# What to do:
**a)** Using the interview on matrescence, answer these short questions.
(i) What is the name of Jacqueline Kelly's organization?
(ii) What topic is to be covered in the next post?
(iii) Which kind of birthing methods was Kelly going to use?
**b)** In one or two sentences, explain why, according to the interview on matrescence, Jacqueline Kelly was never going to feel like she was coping enough.
**c)** List all the kinds of lens that matrescence is said to offer in the interview on matrescence.

Matrescence, with Jacqueline Kelly

Updated: Feb 26

I interviewed Jacqueline Kelly, who coaches mums and champions the concept of matrescence through her organisation: Our Brave Hearts. If you’re not familiar with her work, check out her very thought provoking videos on Instagram! Below we talk about matrescence, and in the next post: mum guilt.





What led you to the work you are doing now, coaching and supporting mums?


My own experience of motherhood, really. The challenges that I faced, the realities of motherhood, and then the conversations that I had with so many other mothers about what their lived realities were actually like as opposed to what we see and what we read about online.


One of the biggest things that has fascinated me about motherhood, and that I myself went through, was this feeling that I had lost myself completely. Untethered to all that I thought I had been, all who I thought I was. I was surprised at that and I think my desire, my desperation, to know more about that is what led me to study and read and do the work that I do.


With hindsight, when I look back at the early days of my motherhood, I realise that I felt trapped by the lack of vocabulary that I had at that time. And I see this coming up time and time again with mothers. There is a language of motherhood that really is pumped into society, that we grow up completely immersed in. Without us perhaps even consciously realising it we are using other people's words and other people's phrases to try and describe what it feels like for us.


I felt like I was either happy or sad.
I was either coping or not coping
I was either postnatally depressed or I was OK

And at the time it just felt so limiting and terrifying.


After my son was born It took me quite a while to be able to figure out that I was constantly comparing what I had to a fancy version of motherhood that I thought I should have had. I didn’t realise at first that the reality would just never match up. I was never going to be satisfied. It was never going to be good enough.


I was never going to feel like I was coping enough because the expectations and the standards that I was comparing myself to were unobtainable, unrealistic and never mine to begin with.

When I started to realise that I was in this massive gap between the fantasy and the reality, that's what really opened up my confidence in searching for other mums and being able to speak about what was happening in my life. My confidence to be able to talk about the lived reality of motherhood that I was having as opposed to the one that I thought I should have.



If you could change something about the preparation we get before giving birth, what would it be?


Matresence.


This is a conversation that is growing and gathering momentum but still doesn’t get the recognition it deserves. So if I were to be in any way responsible for some type of change in what we learn about what it means to become a mother, then the concept of matresence has to be involved.


Matresence offers us a lens to look at what happens to us, the women, when we become mothers.

Rather than being so child centred and based only on the physical changes that we go through, matresence offers us a social lens, a physical lens, a psychological lens, a cultural lens, a spiritual lens.


The changes we experience when becoming mothers are so much bigger than we have been led to believe and for many of us, the impact that it has on our sense of self is huge. It's so vast and yet it's so under-supported and under-acknowledged. And I believe that this topic truly has the potential to change so many women's experiences of what it means to become a mother.


Do you think people with no experience of motherhood could manage to engage with these ideas in antenatal preparation?


I do. I remember what you’re talking about though and when I reflect back, would I have paid attention as someone thriving with a textbook beautiful first pregnancy? I remember when I was learning about birth I was so focused on the idea that I was going to use gentle birthing methods, I was going to be in my head, I had my homoeopathy remedies and my vision boards. I had all these beautiful plans but at the same time I remember being told: you have a toolbox.

# Records provided:
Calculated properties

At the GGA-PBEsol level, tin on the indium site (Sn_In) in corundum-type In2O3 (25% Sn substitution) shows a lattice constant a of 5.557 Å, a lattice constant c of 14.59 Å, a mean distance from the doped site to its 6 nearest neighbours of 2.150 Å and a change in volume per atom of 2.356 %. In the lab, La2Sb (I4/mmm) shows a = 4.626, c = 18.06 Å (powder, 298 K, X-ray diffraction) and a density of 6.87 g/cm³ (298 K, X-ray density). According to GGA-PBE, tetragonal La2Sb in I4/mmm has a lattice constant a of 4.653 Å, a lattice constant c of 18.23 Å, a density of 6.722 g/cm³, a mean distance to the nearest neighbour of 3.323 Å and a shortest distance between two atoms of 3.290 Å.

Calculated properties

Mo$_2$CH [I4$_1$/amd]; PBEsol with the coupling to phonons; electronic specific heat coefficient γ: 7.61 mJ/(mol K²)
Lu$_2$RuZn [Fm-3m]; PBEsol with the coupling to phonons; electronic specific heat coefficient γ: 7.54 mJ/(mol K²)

==

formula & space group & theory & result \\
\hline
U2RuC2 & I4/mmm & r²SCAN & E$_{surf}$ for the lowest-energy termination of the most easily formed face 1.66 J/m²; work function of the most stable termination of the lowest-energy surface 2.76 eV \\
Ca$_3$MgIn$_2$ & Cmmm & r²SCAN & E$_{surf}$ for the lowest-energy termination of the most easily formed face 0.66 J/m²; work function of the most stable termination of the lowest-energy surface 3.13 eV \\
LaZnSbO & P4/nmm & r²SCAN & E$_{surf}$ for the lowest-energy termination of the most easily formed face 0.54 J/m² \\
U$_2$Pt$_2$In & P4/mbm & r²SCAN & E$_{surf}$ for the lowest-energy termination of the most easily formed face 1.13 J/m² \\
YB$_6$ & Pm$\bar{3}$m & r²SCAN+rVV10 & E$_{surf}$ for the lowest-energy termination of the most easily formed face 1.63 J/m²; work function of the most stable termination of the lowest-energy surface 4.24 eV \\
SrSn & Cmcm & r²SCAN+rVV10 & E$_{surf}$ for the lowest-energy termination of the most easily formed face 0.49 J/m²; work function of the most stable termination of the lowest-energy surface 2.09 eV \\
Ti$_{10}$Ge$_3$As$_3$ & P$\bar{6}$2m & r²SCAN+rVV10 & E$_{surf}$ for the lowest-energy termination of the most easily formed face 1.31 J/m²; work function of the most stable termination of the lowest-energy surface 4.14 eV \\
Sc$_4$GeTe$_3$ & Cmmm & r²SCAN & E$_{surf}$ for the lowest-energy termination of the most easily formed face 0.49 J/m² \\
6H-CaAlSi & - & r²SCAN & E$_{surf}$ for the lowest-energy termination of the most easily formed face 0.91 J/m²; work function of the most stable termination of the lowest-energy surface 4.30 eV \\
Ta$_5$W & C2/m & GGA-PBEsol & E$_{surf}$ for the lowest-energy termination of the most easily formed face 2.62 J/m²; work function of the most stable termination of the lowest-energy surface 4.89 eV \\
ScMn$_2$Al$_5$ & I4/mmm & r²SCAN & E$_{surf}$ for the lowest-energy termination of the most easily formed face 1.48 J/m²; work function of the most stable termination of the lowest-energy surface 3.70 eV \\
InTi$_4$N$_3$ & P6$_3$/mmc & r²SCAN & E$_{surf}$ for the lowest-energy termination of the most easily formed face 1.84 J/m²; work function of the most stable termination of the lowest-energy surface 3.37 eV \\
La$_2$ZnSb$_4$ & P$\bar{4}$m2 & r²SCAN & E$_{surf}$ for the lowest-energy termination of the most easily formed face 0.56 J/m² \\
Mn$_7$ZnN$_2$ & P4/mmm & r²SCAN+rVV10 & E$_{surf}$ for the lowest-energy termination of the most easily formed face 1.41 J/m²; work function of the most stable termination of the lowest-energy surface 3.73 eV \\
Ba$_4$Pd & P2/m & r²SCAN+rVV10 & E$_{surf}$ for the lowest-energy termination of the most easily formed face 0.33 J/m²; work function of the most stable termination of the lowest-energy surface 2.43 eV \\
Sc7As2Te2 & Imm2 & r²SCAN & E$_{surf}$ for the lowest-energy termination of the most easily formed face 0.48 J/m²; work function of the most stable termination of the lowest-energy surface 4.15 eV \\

# Per-task answers:
**a)**
(i) Its name is Our Brave Hearts.
(ii) The next post is to cover mum guilt.
(iii) She was going to use gentle birthing methods.

**b)** She was comparing herself to expectations and standards that were unobtainable and unrealistic. They had also never been hers to begin with.

**c)**
- a social lens
- a physical lens
- a psychological lens
- a cultural lens
- a spiritual lens